Why parallelize at all

While the actual processing speeds of processors hasn’t increased that much over the last decade (~3.6 Ghz in 2010 vs 4.1 Ghz in 2020) the number of cores has increased significantly (from max 6 (most machines having 2) to up to 64 (with most having ~6)). This is particularly true if we look at clusters, where the number of machines and thus available cores has risen a lot, while the single core speed hasn’t improved that much. In addition, the amount of data we are processing nowadays, often requires us to repeat the same processes multiple times for each data point (e.g. in pre-processing). And while many libraries have inherent parallelization mechanisms for several types of mathematical processes that does not cover re-application of the same process unless we use in-language parallelization techniques.
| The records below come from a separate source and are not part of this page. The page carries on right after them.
## CsN3O4 in Pca21
r2SCAN meta-GGA results
electron density-of-states effective mass: 22 m_0
300 K effective density of conduction-band states N_C: 2.6e+21 per cm³
splitting between the lowest and second-lowest conduction bands: 0.00 eV
hole eff. mass: 36 m_0
hole DOS effective mass: 19 m_0
valence band effective density of states N_v at 300 K: 2e+21 per cm³

## Cs₂Rb₄ZnFeO₅ in Cm
r²SCAN+U shifted to the HSE06 gap results
refractive index at 589 nm at 34° to the c axis: 1.89
refractive index n along [010] at λ = 589 nm: 1.89
n (λ = 589 nm, E at 36° to a): 1.92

Simulation summary

Formula  Method  Longest C–neighbour distance in the first coordination sphere [Å]
coronene (C24H12)  r2SCAN+D3(BJ)  1.419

DFT results

| crystal | symmetry | case | method | remark | result |
|---|---|---|---|---|---|
| baddeleyite (ZrO₂) | - | V_{O}, O site surrounded by 4 Zr atoms averaging 2.21 Å away, m_tot(q = 0) = 0 μB, m_tot(q = -1) = 1 μB | HSE06 + one-dimensional multiphonon theory | from an extrapolated curve; near or past the s-wave limit, so it only shows fast capture; such values missed their lab check badly, and real capture can be far faster | direct multiphonon electron capture cross-section at 300 K, charge state 0 6.5e-15 cm²; direct multiphonon electron capture cross-section at 150 K, charge state 0 8.1e-15 cm²; direct multiphonon electron capture cross-section at 450 K, charge state 0 5.9e-15 cm²; direct multiphonon electron capture coefficient at 300 K for the defect in charge state 0 4.3e-08 cm³/s; apparent activation energy for thermally activated electron capture, from σ_n(T) near 300 K, capture at charge 0 -0.01 eV |
| low-density a-InGaZnO₄ model with ρ = 4.75 g·cm⁻³ | - | Ga atom (bonded to 4 O; 2.46 Å from the defect) at interstitial H (charge -1; as a hydroxyl; nearest metals Ga at 2.5 Å, Zn at 2.7 Å, In at 2.8 Å, In at 3.1 Å and In at 3.1 Å) | HSE06 on r2SCAN geometries | such values missed their lab check; a learned potential made the glass; metals trap two of the electrons, and in HSE06 such forms are almost never as stable as charge +1; includes a lasting rearrangement of the glass | ⁷¹Ga C_Q -20.3 MHz |
| w-AlN | - | Ca_{Al}, optimal growth conditions for doping, Ca at -1.15 eV and Al at -2.23 eV on a chemical-potential scale where the pure elements are 0 | r2SCAN with HSE06 band edges + a polaron self-interaction correction | not converged with the cell's size; not checked against measurements | defect formation energy at the valence band maximum (q = 0) 3.37 eV |
| a free-standing (110) film of 4 cation layers cut from rutile (P42/mnm) GeO2 | - | 2×1 cell, with 2 × (O replaced by NH) on each face per 36 Å² cell | r2SCAN+rVV10 | not checked against measurements | E_surf (mean of both faces, relative to the crystal and free NH3 and H2O at 0 K) 1.56 J m⁻²; energy relative to the bulk rutile (P42/mnm) phase and free NH3 and H2O at 0 K 434.7 meV per cation; energy per O-to-NH exchange on the clean film by reaction with NH₃ and loss of H₂O (products minus reactants) 0.149 eV |
| amorphous 1:2:1 indium-gallium-zinc oxide | - | O atom (bonded to 1 In, 1 Ga and 1 Zn at 1.81 to 2.08 Å), sample 1, generated by quenching, no defect introduced | r2SCAN with semicore states | such values missed their lab check; a learned potential made the glass | NQCC C_Q for ¹⁷O 4.97 MHz |
| tetragonal ZrO₂:Ga,Ta (P42/nmc, 6.25% Ga and 6.25% Ta relative to all cations) | - | no applied stress, one SQS realization with cell contents Zr₂₈Ga₂Ta₂O₆₄ | DFT (LDA) | not checked against measurements | shortest axis of the pseudocubic unit cell 5.011 angstrom; intermediate pseudocubic lattice constant 5.019 angstrom; longest pseudocubic lattice constant 5.128 angstrom |
| single layer of SnS-type SnSe | - | -2% uniaxial zigzag strain, no in-plane Poisson relaxation, optimization started from the polar phase | DFT (r2SCAN) | not checked against measurements | valence-band maximum (VBM) vs. vacuum above the slab -4.619 eV; conduction band edge E_c relative to the vacuum level on the upper side -3.318 eV |
| one molybdenum adatom on a 1×1 commensurate cobalt overlayer two atomic layers thick on Cu(100) | - | - | DFT-PBEsol | functionals disagree on its spin; the added element's arrangement is assumed | distance to the closest Co atom at the energetically most favorable site 2.28 angstrom; h_ad at the global-minimum site (zero at the clean surface's outermost atom) 1.49 angstrom; atoms-in-molecules (AIM) charge at the lowest-energy site 0.36 e; unsigned Hirshfeld spin moment of the adatom in its ground-state adsorption site 0.86 μ_B |
| reaction 3/2 [RhCl3]2(g) + 7 SiH4(g) → Rh3Si4(s) + 3 SiHCl3(g) + 25/2 H2(g) | - | - | CCSD(T) with measured sublimation enthalpies and rev-vdW-DF2's formation energy of the solid | - | enthalpy of reaction at 298 K -20.72 eV |
| Pca2₁ HfO₂ with 6.25% Ti on the cation sites | - | film constrained in plane to the (111) net of the polar phase, biaxially strained by -1%, own lowest-energy orientation, alloy modeled by one Hf₃₀Ti₂O₆₄ SQS | HSE06 on r2SCAN+rVV10 geometries | not checked against measurements | energy above the polar Pca2_1 film 0.0 meV per formula unit |
| amorphous 3:2:1 indium-gallium-zinc oxide | - | O atom (bonded to 2 In and 2 Ga; 3.50 Å from the defect) at an O vacancy holding two H (charge +2; as one H on metal and a hydroxyl; the missing O was bonded to 2 In, 1 Ga and 1 Zn; nearest metals Ga at 1.9 Å, Zn at 2.4 Å, In at 2.7 Å, In at 3.0 Å and In at 3.7 Å) | LAK on r2SCAN geometries | such values missed their lab check; a learned potential made the glass; the sign means little, as η is near 1 | NQCC C_Q for ¹⁷O -3.01 MHz |
| surface-hydroxylated m-HfO₂(-111) (2.3 OH_t and 2.3 OH_br per nm²) | - | C atom (bonded to 3 H and C; one of 3 alike) of intact adsorbed tBuCOOH, at a coverage of 0.76/nm² | HSE06 ΔSCF on r2SCAN+rVV10 geometries | its lab check passed, but had no case like this; at best metastable, as a reacted form is lower | C 1s core-electron binding energy (CEBE) from the adsorbate-free substrate's vacuum level on a scale anchored to one measured line 289.98 eV |
| fluorinated alpha-Al₂O₃(0001), 10.2 F/nm² | - | reaction Al* + 3 F* + 2 SiI4(g) → Al vacancy + AlFI2(g) + 2 SiFI3(g) at a top Al atom (originally bonded to 3 F and 3 O), with surface reconstruction, 1.37 nm² surface cell | RPBE//r2SCAN+rVV10 | r2SCAN+rVV10 missed its lab check on which materials etch; the starting site has a lower form; the surface has many rebuilt forms, and lower ones may exist | overall ΔE per removed atom 2.43 eV |
| cubic Al | No. 225 | uniaxial tension along [111] superimposed on a constant hydrostatic pressure of 4 GPa, other stress components relaxed, stress and strain relative to the hydrostatic state | DFT (r2SCAN) | - | lowest phonon frequency at 12.5% tensile strain (small-supercell wavevectors, translational modes excluded, negative if imaginary) 2.48 THz; lowest phonon frequency at 15% tensile strain (small-supercell wavevectors, translational modes excluded, negative if imaginary) 1.62 THz |
| dissociative electron attachment to gas-phase TaF₂(OH) producing TaF₂⁻ and OH | - | - | B2GP-PLYP-D3(BJ)//ωB97X-D3(BJ) | not checked against measurements; a ground state's spin is unsure | thermochemical threshold at 0 K 4.25 eV |
| Al(C₂H₅)Cl(a) → AlCl(a) + C₂H₅(a), RhAl(110), Al/Rh termination | - | - | harmonic transition-state theory on optB88-vdW//rev-vdW-DF2 | the same calculation in rev-vdW-DF2 missed its lab check on barriers | log10 of the rate constant of the forward reaction in s⁻¹ at 200 °C 6.7; log10 of the rate constant of the forward reaction in s⁻¹ at 300 °C 7.6; log10 of the rate constant of the forward reaction in s⁻¹ at 400 °C 8.3; log10 of the site-normalized backward rate constant in s⁻¹ at unit coverages, 300 °C 8.8 |
| bare (110) face of molybdenum | - | reaction [C5H13O2Si]* + Mo(CO)6 → [C5H13O2Si]Mo(CO)5* + CO at a full inhibitor layer of trimethoxy(propyl)silane (bound by Si(nPr)(OMe)3 → SiC5H13O2* + CH2O* + ½ H2; 2.0 per nm²), surface cell area 1.54 nm² | rev-vdW-DF2//r2SCAN+rVV10 | not checked against measurements | ΔE, separated reactants → adsorbed products -0.83 eV; reaction energy to the fully separated products, referenced to the separated reactants 1.05 eV |
| the reaction RuO(EtCp)* → RuO* + (EtCp)* on Ru(10-15) | - | - | r2SCAN+rVV10//rev-vdW-DF2 | this method puts whole depositions too far uphill | reaction energy for separately adsorbed reactants and products -0.37 eV |
| Be-doped monoclinic HfO₂ (P21/c) with Be on 3.12% of cation sites and charge-compensating vacancies on 1.56% of O sites | - | film constrained in plane to the (001) net of the polar phase, biaxially strained by +2%, own lowest-energy orientation, alloy modeled by one Hf₃₁BeO₆₃ SQS | r2SCAN+rVV10 | not checked against measurements | shortest axis of the pseudocubic unit cell 5.094 angstrom; intermediate pseudocubic lattice constant 5.133 angstrom; longest pseudocubic lattice constant 5.336 angstrom |
| Ta(CH3C(CH2)(CH3)N)(N(CH3)2)3 adsorbed on Al-terminated Al3Ta(110) | - | - | rev-vdW-DF2 | some starts fell apart, so it may be short-lived | Bader charge on the adsorbate (net) -2.07 e; Δφ on adsorption at 1.86 nm² per adsorbate -0.55 eV; highest-frequency harmonic mode of the adsorbate 3043 1/cm |
| alpha-quartz SiO₂ | - | Mg_{Si}, total magnetic moment 0 μB for q = 0 and 1 μB for q = -1 | HISS | it has rearranged away from the named sites | ΔQ (0/-1) 13.65 amu^½ Å; maximum atomic displacement between charge states 0 and -1 1.43 angstrom |
| 4H-SiC | P63mc | interstitial Fe, net spin 2 μB at charge 0 and 1 μB at charge -1 | DD-r2SCAN | such values missed their lab check | vertical luminescence energy for conduction-band electron capture, initial defect charge 0 0.27 eV; vertical photoionization energy for electron emission from charge state -1 1.13 eV; vertical photoluminescence energy for hole capture at charge -1 2.37 eV; vertical photoionization energy for hole emission from charge state 0 3.23 eV |
| the gas-phase reaction Sn(OMe)4 + HF → SnF(OMe)3 + MeOH | - | - | r2SCAN-D4//PBE0-D3(BJ) | not checked against measurements | enthalpy change of the reaction at 298 K -36.5 kJ/mol |
| aqueous oxidation of the Si-Si bond of Si(OSiH3)(SiH3)(OH)-SiH3 (a cluster model of silicon with oxygen) by H2O2 | - | 1 M etchant, 3 extra explicit solvent waters, competing path to the lowest found, oxidation in multiple steps | ωB97M-V/SMD//B3LYP-D4 | this method missed its lab check | activation free energy at 25 °C (largest rise from the reactants or any earlier minimum) 105.7 kJ/mol |
| gaseous C2F5CN⁻ | - | doublet, much stretched, anion of: pentafluoropropionitrile | ωB97X-D3(BJ) | - | vibrational zero-point energy 0.865 eV |
| (Ba, H) co-doped rutile TiO₂ (1 Ti-site Ba and 2 interstitial H in 8 f.u.) | - | most stable configuration found, cell and ions fully relaxed, Cm symmetry, ideal rutile axes (a ≤ b) | r2SCAN+rVV10 | this method missed its lab check; the rutile cell is partly reconstructed; undoped rutile TiO2 comes out much too soft | soft-mode wavenumber along a 243 1/cm; frequency of the soft mode polarized along b 243 1/cm; frequency of the soft mode polarized along c 161 1/cm; fraction of the a-axis ionic permittivity due to the soft mode 0.34; soft-mode fraction of the ionic dielectric tensor component ε_ion,bb 0.47; soft-mode fraction of the ionic dielectric tensor component ε_ion,cc 0.11 |
| NH(ads) + O(ads) → OH(ads) + N(ads) on Al/Ir-terminated IrAl(110) | - | - | RPBE//rev-vdW-DF2 | not checked against measurements | reaction energy for separately adsorbed reactants and products 0.86 eV |
| amorphous gallium-zinc oxide (1:2 Ga:Zn) | - | Ga atom (bonded to 4 O; 3.44 Å from the defect) at an O vacancy holding one H (charge -1; as H on metal; the missing O was bonded to 2 Ga and 2 Zn; nearest metals Ga at 1.8 Å, Zn at 2.6 Å, Zn at 2.8 Å, Zn at 3.3 Å and Zn at 3.4 Å) | DFT (r2SCAN) | not checked against measurements; a learned potential made the glass; metals trap two of the electrons, and in HSE06 such forms are almost never as stable as charge +1; includes a lasting rearrangement of the glass; without the cell's charged background, about 0.2 eV higher per unit of positive charge; with the core hole its sign may differ | Ga 1s XPS binding energy shift (initial-state approximation) referenced to the mean of all Ga sites in the defect-free film 0.36 eV; Ga 1s binding energy shift in the initial-state approximation, relative to the same atom without the defect 0.13 eV |
| dangling O bond (O bonded to only one Al) near the amorphous Al₂O₃/single-layer WSe₂ interface | - | 1.2 Å into the amorphous Al2O3 from interface 2, Fermi level at the VBM of monolayer WSe2, against H2 molecules | r2SCAN+rVV10 | one site in one model; the defect moves or rebonds away from this site; not checked against measurements | defect formation energy at charge -1, measured from the H-passivated configuration of the site 1.28 eV |
| wurtzite AlN co-doped with Zn (16.7% of cation sites) and Zr (16.7% of cation sites) | - | no applied stress, one SQS realization with cell contents Al₃₂Zn₈Zr₈N₄₈ | r2SCAN+rVV10 | - | Bader charge of Al (average) 2.50 e; Bader charge of Zn (average) 1.09 e; Bader charge of Zr (average) 2.29 e; Bader charge of N (average) -2.23 e |
| cubic BP | No. 216 | Se solute atom at an P lattice site, coherent TB on (111),, rotational twin, q = +1, referenced to the corresponding bulk site on the polar fault's low-energy side | PBEsol on rescaled r2SCAN geometries (VASP) | not checked against measurements; uncertain by about 0.005 eV from the potential step across the fault | site energy at 1.0 Å from the fault center toward the cation face (hexagonal stacking) 0.013 eV; E_site (cubic stacking, 1.6 Å from the fault midplane toward the anion face) 0.017 eV; E_site (cubic stacking, 4.3 Å from the fault midplane toward the anion face) -0.004 eV |
| reaction Ir(acac)(CO)2(g) + 6 HCOOH(g) → Ir(s) + 13 CO(g) + 13/2 H2(g) + 3 H2O(g) | - | acac: acetylacetonate | optB88-vdW//rev-vdW-DF2 | this method missed its lab check, putting depositions too far uphill | electronic energy of reaction 13.46 eV; reaction Gibbs energy at 200 °C with all gaseous species at partial pressures of 1 bar 0.89 eV; reaction Gibbs energy at 300 °C with all gaseous species at partial pressures of 1 bar -1.30 eV; reaction Gibbs energy at 400 °C with all gaseous species at partial pressures of 1 bar -3.48 eV |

{"compound": "hexagonal MgCo₃B₂", "space_group": "P6₄22, No. 181", "method": "r2SCAN meta-GGA", "heat of formation [eV atom⁻¹]": -0.20}
{"compound": "orthorhombic K₂LiGaAs₂", "space_group": "Cmce, No. 64", "method": "r2SCAN meta-GGA", "heat of formation [eV atom⁻¹]": -0.72}
{"compound": "orthorhombic CaPdZn₃", "space_group": "Cmcm, No. 63", "method": "r2SCAN meta-GGA", "heat of formation [eV atom⁻¹]": -0.41}
{"compound": "triclinic BaSrYWO₆", "space_group": "P1̄, No. 2", "method": "r2SCAN+U", "heat of formation [eV atom⁻¹]": -3.14}
{"compound": "orthorhombic LaRhAl", "space_group": "Pnma, No. 62", "method": "r2SCAN meta-GGA", "heat of formation [eV atom⁻¹]": -0.86}
{"compound": "InZrSeS", "space_group": "R3m", "method": "r2SCAN meta-GGA", "heat of formation [eV atom⁻¹]": -1.21}
{"compound": "CsAuF3", "space_group": "C2/m", "method": "r2SCAN meta-GGA", "heat of formation [eV atom⁻¹]": -1.91}
{"compound": "monoclinic BaCdB₂O₅", "space_group": "C2, No. 5", "method": "r2SCAN meta-GGA", "heat of formation [eV atom⁻¹]": -2.51}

compound & symmetry & system & functional & result & observed \\
\hline
Zn3Al & R-3m & - & r²SCAN & volume 14.8 Å³ per atom & - \\
SrPb2SeS2 & Immm & - & r2SCAN+rVV10 & density 6.47 g/cm³; energy above competing phases 28 meV/atom; cohesive energy 4.09 eV/atom & - \\
(111) D03 TaW$_{3}$ surface & - & - & r²SCAN & surface energy 3.81 J/m² & - \\
niobium oxynitride (NbON) & Pbca, no. 61 & - & MPB, on r2SCAN+rVV10 with the gap of HSE06 & least pitch of two waveguides at 633 nm 496 nm & - \\
CsAu4 & Fmmm & - & r²SCAN & ratio of the second-greatest to the greatest of the three principal plasma energies 0.94; share of sunlight that a flat surface absorbs 45 %; transmittance of daylight through a film 10 nm thick 66 %; plasmonic quality −ε1/ε2 at 633 nm 1.01; reflectance at 633 nm 51 %; contrast of the reflectance between polarisations at 633 nm 61 points & - \\
Hf4Ti2RhIr5Bi2Sb4 & P-4m2 & gap: G0W0, wavelength: 365, period: 100, width: 30, height: 150 & r2SCAN with the gap of G0W0@r2SCAN, with independent particles & film's refractive index n at 365 nm 3.74; film's extinction coefficient k at 365 nm 2.45 & - \\
rhombohedral BTO & R3m, no. 160 & - & r2SCAN+rVV10 & volume 12.8 Å³ per atom & volume 12.84 Å³/atom (diffraction) \\
Al$_{4}$SiO$_{8}$ & F$\bar{4}$3m, no. 216 & - & r²SCAN & density 3.66 g/cm³; energy above competing phases 326 meV/atom; cohesive energy 6.13 eV/atom & Al4SiO8 (2:1 mullite, Pbam): density 3.125 g/cm³ (298 K, X-ray diffraction) \\
NiMn5N5 & P4/mmm & - & a learned potential, Reuss's bound at 300 K, on a structure that the potential relaxed and DFT didn't & Reuss bulk modulus at 300 K by a learned potential 151.3 GPa & - \\
YTaO4 & P2/c & temperature: 300 & Boltzmann equation in PET-MAD, on a structure that the potential relaxed and DFT didn't & mean lattice thermal conductivity at 300 K by the Boltzmann equation in a learned potential 6.95 W/(m K); lattice thermal conductivity in its best direction at 300 K by the Boltzmann equation in a learned potential 8.45 W/(m K); lattice thermal conductivity in its worst direction at 300 K by the Boltzmann equation in a learned potential 4.83 W/(m K); ratio of the best direction's lattice thermal conductivity to the worst's at 300 K by the Boltzmann equation in a learned potential 1.75; mean lattice thermal conductivity with one isotope of each element at 300 K by the Boltzmann equation in a learned potential 6.96 W/(m K); mean width of the phonons, as a share of their frequency, at 300 K by the Boltzmann equation in a learned potential 1.87 % & - \\
LiAl2F7 & C2/c & - & r²SCAN & density 3.25 g/cm³; energy above competing phases 21 meV/atom; cohesive energy 5.21 eV/atom & - \\
(0001) CuSiSe surface & P$\bar{3}$m1, no. 164 & - & r2SCAN+rVV10 & surface energy 0.29 J/m² & - \\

First-principles data

Task: estimate the DFT-PBE result for a slab model of the (111) surface of InLa₃ (roughly 9 Å in thickness, outermost In sites occupied by Sn).
Answer: mean distance to the nearest neighbour 3.432 Å, height between the outermost atoms 5.887 Å and distance from a replaced site to the nearest atom of the rest of the film 3.459 Å

Task: estimate the DFT-PBEsol result for a CrNbGe(101̄0) slab (P6̄2m) (17.4-Å-thick slab) (remark: doubtful).
Answer: mean distance to the nearest neighbour 2.494 Å, distance between the film's outermost nuclei 15.84 Å and shortest distance between two atoms 2.359 Å

Q: What does DFT-PBEsol give for the (010) surface of VNbO4 (P21/c) (9.4 Å film)?
A: The mean distance to the nearest neighbour is 1.887 Å, the distance between the film's outermost nuclei is 9.112 Å and the shortest distance between two atoms is 1.793 Å.

Q: What does DFT-PBEsol give for a CoFeB(010) slab (Ima2) (5.0-Å-thick slab)?
A: The mean distance to the nearest neighbour is 1.992 Å, the distance between the film's outermost nuclei is 4.047 Å and the shortest distance between two atoms is 1.880 Å.

Task: estimate the DFT-PBEsol result for an AlCdCuMn(110) slab (P4mm) (8.0-Å-thick slab).
Answer: mean distance to the nearest neighbour 2.564 Å, distance between the film's outermost nuclei 6.360 Å and shortest distance between two atoms 2.470 Å

Q: What does DFT-PBEsol give for a (001) film of PtAs2 (about 11 Å thick, with Bi for the outermost As)?
A: The mean distance to the nearest neighbour is 2.529 Å, the height between the outermost atoms is 9.522 Å and the distance from a replaced site to the nearest atom of the rest of the film is 2.745 Å.

Task: estimate the DFT-PBE result for the (001) surface of Zr2Ag (I4/mmm) (6.1 Å film).
Answer: mean distance to the nearest neighbour 2.981 Å, distance between the film's outermost nuclei 3.776 Å and shortest distance between two atoms 2.981 Å

Q: What does DFT-PBEsol give for a VTiO₄(100) slab (Cmmm) (12.9-Å-thick slab)?
A: The mean distance to the nearest neighbour is 1.835 Å, the distance between the film's outermost nuclei is 12.56 Å and the shortest distance between two atoms is 1.738 Å.

Task: estimate the DFT-PBE result for the (001) surface of Ni3Cd2Sn2 (C2/m) (9.8 Å film).
Answer: mean distance to the nearest neighbour 2.565 Å, distance between the film's outermost nuclei 8.252 Å and shortest distance between two atoms 2.475 Å

Q: What does DFT-PBEsol give for the (0001) surface of trigonal Te (P3121) (11.9 Å film)?
A: The mean distance to the nearest neighbour is 3.047 Å, the distance between the film's outermost nuclei is 9.564 Å and the shortest distance between two atoms is 3.045 Å.

Task: estimate the DFT-r2SCAN result for a β-GaN(110) slab (6.4-Å-thick slab).
Answer: mean distance to the nearest neighbour 1.882 Å, distance between the film's outermost nuclei 4.814 Å and shortest distance between two atoms 1.842 Å

Q: What does DFT-PBEsol give for an AlGa₂As₃(100) slab (Imm2) (8.1-Å-thick slab)?
A: The mean distance to the nearest neighbour is 2.446 Å, the distance between the film's outermost nuclei is 6.566 Å and the shortest distance between two atoms is 2.430 Å.

Task: estimate the DFT-PBE result for a slab model of the (110) surface of CdMg (roughly 8 Å in thickness, outermost Cd sites occupied by Ca).
Answer: mean distance to the nearest neighbour 2.967 Å, height between the outermost atoms 7.687 Å and distance from a replaced site to the nearest atom of the rest of the film 3.115 Å

Task: estimate the DFT-r2SCAN result for a HfSi₄C₅(100) slab (I4̄) (7.1-Å-thick slab).
Answer: mean distance to the nearest neighbour 1.853 Å, distance between the film's outermost nuclei 6.236 Å and shortest distance between two atoms 1.762 Å

Q: What does DFT-PBEsol give for a NiRuSi₄(101) slab (P4/mmm) (9.5-Å-thick slab)?
A: The mean distance to the nearest neighbour is 2.333 Å, the distance between the film's outermost nuclei is 7.728 Å and the shortest distance between two atoms is 2.281 Å.

Task: estimate the DFT-PBE result for a ZrHf₃N₄(100) slab (Imm2) (6.3-Å-thick slab).
Answer: mean distance to the nearest neighbour 2.139 Å, distance between the film's outermost nuclei 4.730 Å and shortest distance between two atoms 2.063 Å

Task: estimate the rev-vdW-DF2 result for a freestanding sheet of 1T-FeCl₂ (thickness of 2 layers).
Answer: mean distance to the nearest neighbour 2.450 Å, height between the outermost atoms 8.695 Å and mean spacing of the layers 5.872 Å

Q: What does DFT (LDA) give for a freestanding sheet of Fe₄SeS₃?
A: The mean distance to the nearest neighbour is 2.145 Å, the height between the outermost atoms is 2.582 Å, the lattice constant a is 5.006 Å, the mean distance from S to its 4 nearest neighbours is 2.129 Å and the mean distance from Se to its 4 nearest neighbours is 2.268 Å.

Task: estimate the DFT-r2SCAN result for a gamma-P₃N₅(100) slab (3.9-Å-thick slab).
Answer: mean distance to the nearest neighbour 1.556 Å, distance between the film's outermost nuclei 2.847 Å and shortest distance between two atoms 1.135 Å

Task: estimate the PBE+D3(BJ) result for a sheet of Hf2ZrNb2S10 (Cm) (1 layer).
Answer: mean distance to the nearest neighbour 2.506 Å, height between the outermost atoms 3.125 Å, lattice constant a 3.506 Å and lattice constant b 30.41 Å

Task: estimate the DFT-PBEsol result for a Ga₂AsP(010) slab (Cm) (5.9-Å-thick slab).
Answer: mean distance to the nearest neighbour 2.357 Å, distance between the film's outermost nuclei 4.449 Å and shortest distance between two atoms 2.304 Å

Q: What does PBE+D3(BJ) give for a freestanding sheet of Zn₂PBr (R3m) (thickness of 4 layers)?
A: The mean distance to the nearest neighbour is 2.363 Å, the height between the outermost atoms is 24.02 Å and the mean spacing of the layers is 6.793 Å.

Q: What does DFT-r2SCAN give for an YKS₂(112̄0) slab (R3̄m) (10.1-Å-thick slab)?
A: The mean distance to the nearest neighbour is 2.788 Å, the distance between the film's outermost nuclei is 8.514 Å and the shortest distance between two atoms is 2.605 Å.

Q: What does r2SCAN+D3(BJ) give for a freestanding sheet of TaHfTe₄ (P2/m) (thickness of 4 layers)?
A: The mean distance to the nearest neighbour is 2.818 Å, the height between the outermost atoms is 23.96 Å and the mean spacing of the layers is 6.790 Å.

Task: estimate the DFT-PBE result for a wurtzite CdS(101̄0) slab (14.6-Å-thick slab).
Answer: mean distance to the nearest neighbour 2.518 Å, distance between the film's outermost nuclei 12.49 Å and shortest distance between two atoms 2.431 Å

Q: What does DFT-PBE give for a Be₃MgO₄(112̄0) slab (P3m1) (7.2-Å-thick slab)?
A: The mean distance to the nearest neighbour is 1.641 Å, the distance between the film's outermost nuclei is 6.445 Å and the shortest distance between two atoms is 1.524 Å.

Q: What does DFT-r2SCAN give for a PdTh(001) slab (Pnma) (5.8-Å-thick slab)?
A: The mean distance to the nearest neighbour is 2.825 Å, the distance between the film's outermost nuclei is 4.504 Å and the shortest distance between two atoms is 2.808 Å.

Q: What does DFT-PBE give for the (100) surface of In2AlAs3 (I-4m2) (4.3 Å film)?
A: The mean distance to the nearest neighbour is 2.532 Å, the distance between the film's outermost nuclei is 2.832 Å and the shortest distance between two atoms is 2.420 Å.

Q: What does DFT-PBEsol give for a TaSi₃C₂Ge₂(112̄0) slab (P3m1) (6.7-Å-thick slab)?
A: The mean distance to the nearest neighbour is 2.025 Å, the distance between the film's outermost nuclei is 6.800 Å and the shortest distance between two atoms is 1.812 Å.

Q: What does r2SCAN+D3(BJ) give for a sheet of 3R-MoSSe (R3m) (2 layers)?
A: The mean distance to the nearest neighbour is 2.446 Å, the height between the outermost atoms is 9.573 Å and the mean spacing of the layers is 6.362 Å.

Task: estimate the DFT-PBEsol result for an orthorhombic NiSi(100) slab (Pnma) (7.7-Å-thick slab).
Answer: mean distance to the nearest neighbour 2.262 Å, distance between the film's outermost nuclei 6.759 Å and shortest distance between two atoms 2.227 Å

Q: What does DFT-PBE give for a slab model of the (101̄0) surface of Ti (roughly 13 Å in thickness, outermost Ti sites occupied by Ta)?
A: The mean distance to the nearest neighbour is 2.810 Å, the height between the outermost atoms is 10.49 Å and the distance from a replaced site to the nearest atom of the rest of the film is 2.773 Å.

Advantages and pitfalls of parallelization

The main advantage of parallelizing code is the speedup achieved from parallel processing of the same lines of code for multiple input values. In theory, this leads to a computation time that’s about 1/n of the unparallelized process, where n is the number of cores used for processing the data. However, this theoretical maximum is rarely reached, as there often is some overhead in collecting the final results of the parallelized process. There are also often costs associated with parallelizing code. Depending on the programming language, one cost is clarity of the code (as parallelization often requires the initialization of worker pools) another is often additional memory requirements, as data might need to be copied to be available to each of the processes performing the calculation. In addition to these costs, there can be hidden side effects that can actually make parallel processing slow down a computation. Imagine, you have a system with 4 cores and you have a program in python using some numpy (a python math library) functions which can use multiple cpus. If you don’t parallelize, the multi-threading functions from numpy will use all 4 cores (if they can). Now imagine, that you use multiprocessing (a python library to parallelize code) to run 4 computations in parallel. If you don’t take care, all 4 computations will try to run multi-threaded computations which could interfere with each other, leading to a significant overhead in the multiprocessing library and the runtime actually getting worse ( an example can be found here) The following figures also show this issue. First, you have a function which runs some code 10 times in parallel, making use of all the cores on your system. Parallel execution If you would parallelize this code on the same machine, i.e. you don’t have more CPU, you just run all parallel computations in parallel, you end up with a situation as follows: Dual parallel execution This obviously puts a burden on the operating system to schedule all the concurrent calls, which will slow down the overall computation. Only if you can simultaneously add more cores to the computation, that are exclusively reserved for to each step in the for loop will your code actually run faster, otherwise it will run slower.

Moving the parallelization to the scheduler level

By moving the parallelization of the code to the scheduler level of your cluster you can get around a lot of the problems you would otherwise encounter in making your code parallel.

Each process can make use of all the resources you assign to it, and doesn’t have to worry about scheduling issues, as there are no other threads that can interfere with it.
You don’t have to worry about language specific parallelization mechanisms
Your code stays cleaner, as all the extras needed for in language parallelization can be left out, making it easier to read and debug

What you will be doing is submitting multiple processes, one for each entry (or a set of entries) of your input data.